Supporters of the gun measure include the state’s two U.S. senators, Democrats Dianne Feinstein and Barbara Boxer. They also include California Secretary of State Alex Padilla, state Senate President Pro Tem Kevin de Leon, numerous mayors, and the state’s two largest newspapers, the Los Angeles Times and the San Francisco Chronicle, and the fourth-largest newspaper, The Sacramento Bee.
Among those lined up against them in opposition to the measure are the California Police Chiefs Association, California State Sheriffs’ Association, Association of Deputy District Attorneys for Los Angeles County, California Correctional Peace Officers Association, California Fish & Game Wardens Association, California Reserve Peace Officers Association, Western State Sheriffs’ Association, Law Enforcement Action Network, San Francisco Veteran Police Officers Association, and Law Enforcement Alliance of America.
“We see this as a continued erosion of what we believe are Second Amendment rights,” Kern County Sheriff Donny Youngblood, president of the California State Sheriffs’ Association, told The Daily Signal in a phone interview. “California has the strictest gun laws now and they have no impact on crime because senators aren’t going to follow the law.”
Youngblood said his own personal experience showed why these laws would be bad policy.
“I’ve been the victim of a gun theft, and I didn’t realize it for several days,” Youngblood said. “I would have been in violation.”
The measure would require a license to sell a box of ammunition and a background check to purchase one. It also would create a new database.
The proposal would allow authorities to confiscate magazines that hold more than 10 rounds, something Californians already are prohibited from buying, according to the Los Angeles Assistant District Attorneys Association, one of the law enforcement groups opposing the measure.
Six-time Olympic shooting medalist Kimberly Rhode is among the highest-profile opponents.
“Only bureaucrats would believe that criminals and terrorists would jump through these hoops to buy ammunition,” Rhode said in a written statement sent to members of the National Rifle Association, adding:
The enormous expense and time to enforce this proposition will fall on the taxpayers. Fact is, this proposal is nothing more than an anti-gun power grab: Newsom hasn’t gotten us to give up our guns, so he’s trying to take away our ammunition instead.

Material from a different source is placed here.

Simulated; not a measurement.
{"formula": "EuRh2", "space_group": "Fd-3m", "property": "phonon-limited electrical resistivity", "method": {"name": "Harmonic phonons and their coupling to each spin's electrons by linear response in PBEsol, without spin–orbit coupling, and then the Boltzmann equation with the spins held in the ground state's order, whose result our own script scales to the converged plasma energies", "program": "dft", "known_error": "It leaves out magnons and disorder of the spins, and in our tests it gave 0.24 to 0.79 times the measured resistivities of seven magnets that are ordered at 300 K, and Fe's current a polarisation of 21%, against 77% measured in a film (arXiv:2412.20531), but no crystal in those tests has f electrons among its bands."}, "notes": ["The mesh of phonons stands for a supercell 13 Å wide.", "The current is shared between the spins by Ziman's formula, as if only phonons scattered, and no collision flipped a spin.", "Magnons and disorder of the spins are left out. They add to the resistivity and mix the two spins' currents, the more so the nearer the ordering temperature is, which isn't calculated here. PBEsol treats the f electrons of Eu as ordinary band electrons, which is wrong where they are nearly localised.", "A magnet's phonons are interpolated plainly, with no correction from the mesh for the Fermi surface, which can put λ a fifth or more off.", "These numbers are for spins that are held in order, which can itself make directions differ. If the real crystal orders only below 300 K, or not at all, then at 300 K its current isn't polarised, and any disordered moments may scatter more than the phonons do.", "It's in PBEsol since we don't run r²SCAN's linear response on magnets.", "The remaining notes are on the crystal's structure and ground state.", "r²SCAN puts Eu's filled 4f levels too high, which narrows the gap of a compound of divalent Eu or closes it, and its volume can be 5% too small. It also binds trivalent Eu too weakly, by about 0.6 eV for each Eu atom beyond its usual error, in our test against measurement.", "r²SCAN can give a metal moments that are too large, or that the real one lacks, and can choose the wrong order."], "caution": "Some of these results are doubtful; see the notes after them.", "structure": {"origin_choice": 2, "cell": {"a": 7.591}, "sites": [["Eu", "8a", 0.125, 0.125, 0.125], ["Rh", "16d", 0.5, 0.5, 0.5]], "relaxed_in": "r²SCAN", "starting_structure": "a measured one from the Crystallography Open Database"}, "values": {"resistivity_300K_microohm_cm": 26, "current_weighted_mean_free_path_300K_nm": 6.4, "currents_spin_polarisation_towards_the_majority_percent": -53, "carriers_by_spin": {"majority": {"plasma_energy_eV": 2.3, "states_at_fermi_level_per_eV_per_atom": 1.64, "electron_phonon_coupling_lambda": 0.43, "transport_electron_phonon_coupling": 0.53}, "minority": {"plasma_energy_eV": 3.3, "states_at_fermi_level_per_eV_per_atom": 0.24, "electron_phonon_coupling_lambda": 0.31, "transport_electron_phonon_coupling": 0.33}}}, "ground_state": {"method": "r²SCAN", "program": "dft", "energy_above_hull_meV_per_atom": 0, "magnetic_order": "ferromagnetic"}, "notes_on_the_results": {"notes": ["The values aren't for the structure given, but for the one to which it relaxes again in PBEsol, where its volume is 3.3% smaller. The moments within its atoms' spheres are 6% below the ground state's, and its net moment is 6.30 μB per formula unit, against the ground state's 6.23.", "Any mean free path isn't scaled to the converged plasma energies, and its convergence wasn't checked. With an eighth of the points on the mesh for the Fermi surface, the resistivity differs by 2%. For a spin that carries much of the current, the density of states on the mesh for the Fermi surface is 4% below the converged one, so λ is probably about as much too low. The phonons' own mesh wasn't refined. At q = (0.5, 0.5, 0.5) in the reciprocal axes of the cell that is given, where a distortion would double the primitive cell, the phonons are merely interpolated, so an instability there could be missed."]}, "run_times": {"this_property": ["PBEsol single point, 2 runs (6 atoms, spin-polarised): 6 s (5×5×5 k-mesh) and 8 s (1,024 k-points) on 4 vCPUs (Intel Xeon).", "PBEsol relaxation (6 atoms, 7×7×7 k-mesh, spin-polarised, 4 steps): 8 s on 4 vCPUs (Intel Xeon).", "PBEsol DFPT electron–phonon coupling with its ground state and Boltzmann resistivity (6 atoms, 432 k-points, 16-point q-mesh, 8,192-point fine k- and q-mesh, spin-polarised): 16 min on 60 vCPUs (Intel Xeon).", "Together these used 16 vCPU-hours."]}}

The measure seems likely to pass, as a California Counts poll of 959 voters in August found that 93 percent of Democrats and 60 percent of Republicans support the measure.
While California Gov. Jerry Brown hasn’t weighed in on the matter, in 2013 the Democrat vetoed a bill that would have mandated the reporting of stolen guns. Brown said at the time:
I am not convinced that criminalizing the failure to report a lost or stolen firearm would improve identification of gun traffickers or help law enforcement disarm people prohibited from possessing guns. I continue to believe that responsible people report the loss or theft of a firearm and irresponsible people do not.
It’s wrong to make a criminal out of someone who may not even realize his or her gun is stolen or missing, said John Malcolm, director of The Heritage Foundation’s Edwin Meese III Center for Legal and Judicial Studies.
“This law could make criminals out of people who are morally blameless,” Malcolm told The Daily Signal. “These are special taxes and background checks on ammunition, just to make it more difficult for law-abiding citizens to keep and bear arms. It’s an assault on the Second Amendment.”
Some opponents of the measure agree with a provision to make the stealing of a firearm from a misdemeanor to a felony.
However, the Association of Deputy District Attorneys for Los Angeles County pointed out that Newsom previously supported Proposition 47, which made it a misdemeanor to steal a gun valued at less than $950.
The measure would do nothing to deter crime, Michele Hanisee, the group’s president, said.
“For one thing, this initiative would do nothing to stop criminals from acquiring ammunition, guns, or large-capacity magazines. But it would make it prohibitively difficult for responsible gun owners to obtain ammunition for sport and home defense,” Hanisee said, adding:
As prosecutors, we would enthusiastically support any proposed law that promised to be a realistic tool against gun violence. But Prop. 63 is simply bad public policy. Its passage would have zero effect on criminals—other than to encourage them to commit more crimes. At the same time, it would criminalize the conduct of ordinary citizens.